To some, recently retired state Supreme Court Chief Justice Ron George will be most remembered for legalizing same-sex marriage in California. Others will remember him as the architect of a major restructuring of the state’s court system.

But for California Indians, his legacy may be something entirely different: An initiative undertaken by George last year may lead California to formally recognize civil judgments from tribal courts.

Of the 109 federally recognized tribes in the state, nearly 20 operate their own court systems. Another dozen or so have started running limited court systems, or are actively exploring the idea. These courts oversee tribal members on tribal lands. Their authority rests on the limited sovereignty of Indian tribes, who operate as semi-autonomous nations within U.S. borders.

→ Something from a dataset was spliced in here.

DFT results

Formula, System, Functional, Remark, Result
"thermally activated (plasma-free) ALD of NiSi₂ on NiSi₂(111) with Si termination, exposures in the order NiCl₂, SiHCl₃, H₂", "doses: 10 Pa for 2 s then 100 Pa for 10 s then 100 Pa for 10 s, with 5 s purges", a mean-field microkinetic model on r²SCAN+rVV10//rev-vdW-DF2 (worse than guessing on published processes), "this model missed its lab check; growth from the precursor alone may be false; some by-products' volatility is assumed; saturation is unsure, as dense layers rebuild the surface; self-limited growth, off the film's composition", "net GPC (Ni, 200 °C) 0.30 atoms/nm²; net GPC (Si, 200 °C) 0.11 atoms/nm²; net GPC (Ni, 300 °C) 1.2 atoms/nm²; net GPC (Si, 300 °C) 0.60 atoms/nm²"
"thermal ALD of NiSi on Ni/Si-terminated NiSi(111) from NiCp2, then Si2H6", "doses: 10 Pa for 2 s then 100 Pa for 10 s, with 5 s purges", a mean-field microkinetic model on rev-vdW-DF2 (worse than guessing on published processes), "this model missed its lab check; the model has no sink for the precursor's carbon, so any that stays limits growth; no growth of NiSi, with solid SiC favoured; that may be false, as this functional puts deposition too far uphill; not yet steady", "net GPC (Ni, 100 °C) 0.00 atoms/nm²; net GPC (Si, 100 °C) 0.0098 atoms/nm²"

Most of the judges are retired state and federal judges. In fact, it was a letter from one of these tribal judges — Richard Blake, the judge for the Hoopa Valley Tribe’s tribal courts — that prompted George to take action.

But California Indians are also California residents who leave reservations, marry and enter contracts with non-Indians, and may actually belong to a tribe in another state. For those reasons – and others – the Administrative Office of the Courts (AOC) is seeking comment for proposed legislation that would formalize interactions between state and tribal courts.

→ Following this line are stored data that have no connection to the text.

Compound, Space group, Case, Theory, Remark, Result, experimental value
YGa2AlN4, Cmm2, -, BLYP, -, volume 13.5 Å^3/atom, -
TaSiC2, P3m1, "substitutional P impurity at the C site (P(C)) (site 3 of 6), 1 out of 18", DFT-PBEsol, -, DOS within ~0.4 eV of E_F 0.333 states/eV per atom, -
TaNbAsP, Imm2, -, DFT-PBE, doubtful: it includes the strain energy of another functional's geometry, E_form -0.79 eV per atom, -
Pb4S2SeTe, R3m, "(11-20)-oriented surface, film 11.0 angstroms in thickness", BLYP, -, E_vac − E_CBM 3.44 eV, -
CdF2, -, "thin (111)-oriented layer, ca. 10 Å thick, outermost fluorine exchanged for bromine", DFT-PBE, -, ionisation energy 7.12 eV, -
TiW7, P2/m, "neutral W-on-Ti antisite defect (W(Ti)), in the titanium-rich limit, using a cell of 32 atoms", DFT-r2SCAN, doubtful: it includes the strain energy of another functional's geometry, E_f 0.16 eV, -
Co3Ir, P63/mmc, -, DFT-PBE, -, lattice parameter a 5.139 Å; unit-cell parameter c 4.122 Å, -
CoNi2Si6, I4/mmm, "(100)-oriented surface, film 3.8 angstroms in thickness", MACE-MPA-0 (machine-learned potential), -, surface formation energy 1.40 J/m^2, -
tetradymite-type Bi2Se2Te, -, "ultrathin sheet, 3 monolayers", HSE06@PBE, -, calculated E_g (direct) 1.065 eV, "bulk Bi2Se2Te (alloy, R-3m): band gap 0.25 eV (ARPES at 10-80 K)"
HfZr2TiS6O2, C2, -, DFT-PBEsol, -, ρ 4.121 g cm⁻³; average distance from each atom to its closest neighbor 2.201 Å; lattice parameter a 6.945 Å; b 10.60 Å; unit-cell parameter c 6.932 Å; angle β between the conventional lattice vectors a and c 90.16 deg, -
MnP-type IrSi, -, "(001)-oriented surface, film 6.3 angstroms in thickness", PET-OMat-S (machine-learned potential), -, surface formation energy 1.93 J/m^2, -
Cu2InAlO4, P-3m1, "(10-10)-oriented surface, film 8.0 angstroms in thickness", DFT-PBEsol, -, E_vac − E_CBM 4.46 eV, -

The language comes out of the California Tribal Court/State Court Forum, the group George established in May of last year. Comments are due by the end of this month, with the goal being to find an author and pass legislation next year.

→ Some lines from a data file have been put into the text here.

First-principles data

r2SCAN meta-GGA run on Ta2Al (I4/mmm) finished: atomic volume = 17.3 Å³ per atom
r2SCAN meta-GGA run on HfTa3Zr4 (Cmmm) finished: DOS within ~0.2 eV of E_F = 1.416 states/eV per atom
DFT (PBEsol) run on Pb4Sn4Se2Te3S3 (Pm) finished: ΔE_f = -0.39 eV/atom
DFT (PBEsol) run on Co4AgTi5 (P4/mmm) (remark: doubtful) finished: DOS within ~0.2 eV of E_F = 1.129 states/eV per atom, spin polarization near E_F = 16.60 %
r2SCAN meta-GGA run on CrNbCN (P4/mmm) finished: net magnetic moment μ = 0.00 Bohr magnetons per atom
r2SCAN meta-GGA run on CsSbF4 (C2) (remark: doubtful) finished: reciprocal of the direction-averaged inverse hole effective mass = 4.809 m0
rev-vdW-DF2 run on TlGaSTe (P3m1) finished: DOS within ~0.2 eV of E_F = 0.138 states/eV per atom
r²SCAN+D3(BJ) run on C18H14O2S2 (P-1), at 4 GPa finished: lattice parameter a = 3.504 angstrom, cell length b = 9.472 angstrom, c = 9.947 angstrom, volumetric mass density = 1.757 g cm⁻³, average nearest-neighbor distance = 1.162 angstrom, minimum first-shell distance around S = 1.715 angstrom
r2SCAN meta-GGA run on BaSrAu3 (Amm2), at 2 GPa finished: atomic volume = 27.9 Å³ per atom
SevenNet-l3i5 (machine-learned potential) run on Bi5As4Te (Immm) finished: atomic volume = 28.8 Å³ per atom
DFT (PBEsol) run on CsCuSe (P63/mmc), on the lattice of TlCuSe finished: bulk elastic modulus = 84 GPa
DFT (PBEsol) run on Be2HgSSe2 (Cmc21) finished: bulk elastic modulus = 73 GPa
r2SCAN meta-GGA run on RbTe (Pbam), +1.6% uniaxial strain along [100] finished: computed bandgap energy = 1.13 eV
vdW-DF2 run on KRhAu3C6N6 (P312) finished: ΔE_f = -0.02 eV/atom
PBEsol+DMFT run on FeIr2Co (Pmmn), +1% biaxial strain in the (001) plane finished: computed bandgap energy = 0.00 eV
PET-MAD-S 1.6 (machine-learned potential) run on CdZnO2 (I41/amd) finished: atomic volume = 11.5 Å³ per atom
r2SCAN meta-GGA run on Cs2BaCd2Se4 (C2/m) finished: electron band mass = 0.26 m0
r2SCAN meta-GGA run on RhCo3Ag3Cu (P-4m2), -2.25% biaxial strain in the (110) plane finished: computed bandgap energy = 0.00 eV
HSE06 hybrid DFT run on Y4FeRuCo2 (Pm), +1.5% biaxial strain in the (010) plane (remark: doubtful: the cell isn't fully relaxed) finished: net magnetic moment μ = 0.60 Bohr magnetons per atom
r2SCAN meta-GGA run on UPtP2 (P4/nmm) (remark: doubtful) finished: atomic volume = 17.4 Å³ per atom
PET-OMat-S (machine-learned potential) run on NbCo3Si4 (R3) finished: second-order elastic constant C44 = 57.55 GPa, polycrystalline Poisson's ratio ν (Hill average) = 0.339, longitudinal wave velocity of the polycrystalline aggregate = 6.221 km s⁻¹, transverse wave speed c_T in a polycrystalline solid = 3.074 km s⁻¹, Θ_D (elastic) = 441.5 K
DFT-LDA run on Cu2InGaO4 (P-6m2) finished: ΔE_f = -1.47 eV/atom
r²SCAN+SOC run on ScTiPbN (P-6m2) finished: ΔE_f = -1.18 eV/atom
DFT (PBEsol) run on ScSb2O4Cl (P4/mmm) finished: total (electronic + ionic) dielectric constant = 31.7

“We expect to have some structural commas, little details added or subtracted,” said Len Edwards, a retired Superior Court judge who sits on the Tribal Court Forum. He added that he didn’t expect any opposition.

Not so fast. Cheryl Schmit of the casino watchdog group Stand Up for California, said she had concerns.

“There are quite a number of problems with this proposal, the two most serious being inadequate grounds for objection and often difficult jurisdictional issues,” she said.

She added, “Even in tribal court, tribes assert immunity to civil liability. How do you get a fair trial if evidence can’t be put forward and the party that pulls you into court asserts immunity to any question you ask of it?”

Tribes, their members and non-Indians who interact with them already operate under a complex web of rules. Generally speaking, Indians on tribal land are subject to both state and tribal jurisdiction, while non-Indians are generally subject only to the state.

Adding to the confusion is that California is one of a handful of Public Law 280 states. In these half-dozen states — Alaska, Minnesota, Nebraska, Oregon, and Wisconsin are the others — the federal government has transferred some of their legal authority to the state. All have significant American Indian populations.

In matters of child custody, domestic violence and similar areas, tribal members have long been subject to protections via a number of federal laws. For instance, the Child Support Enforcement Act requires Indian parents to pay child support payments. The Indian Child Welfare Act requires the enforcement of custody orders from tribal courts.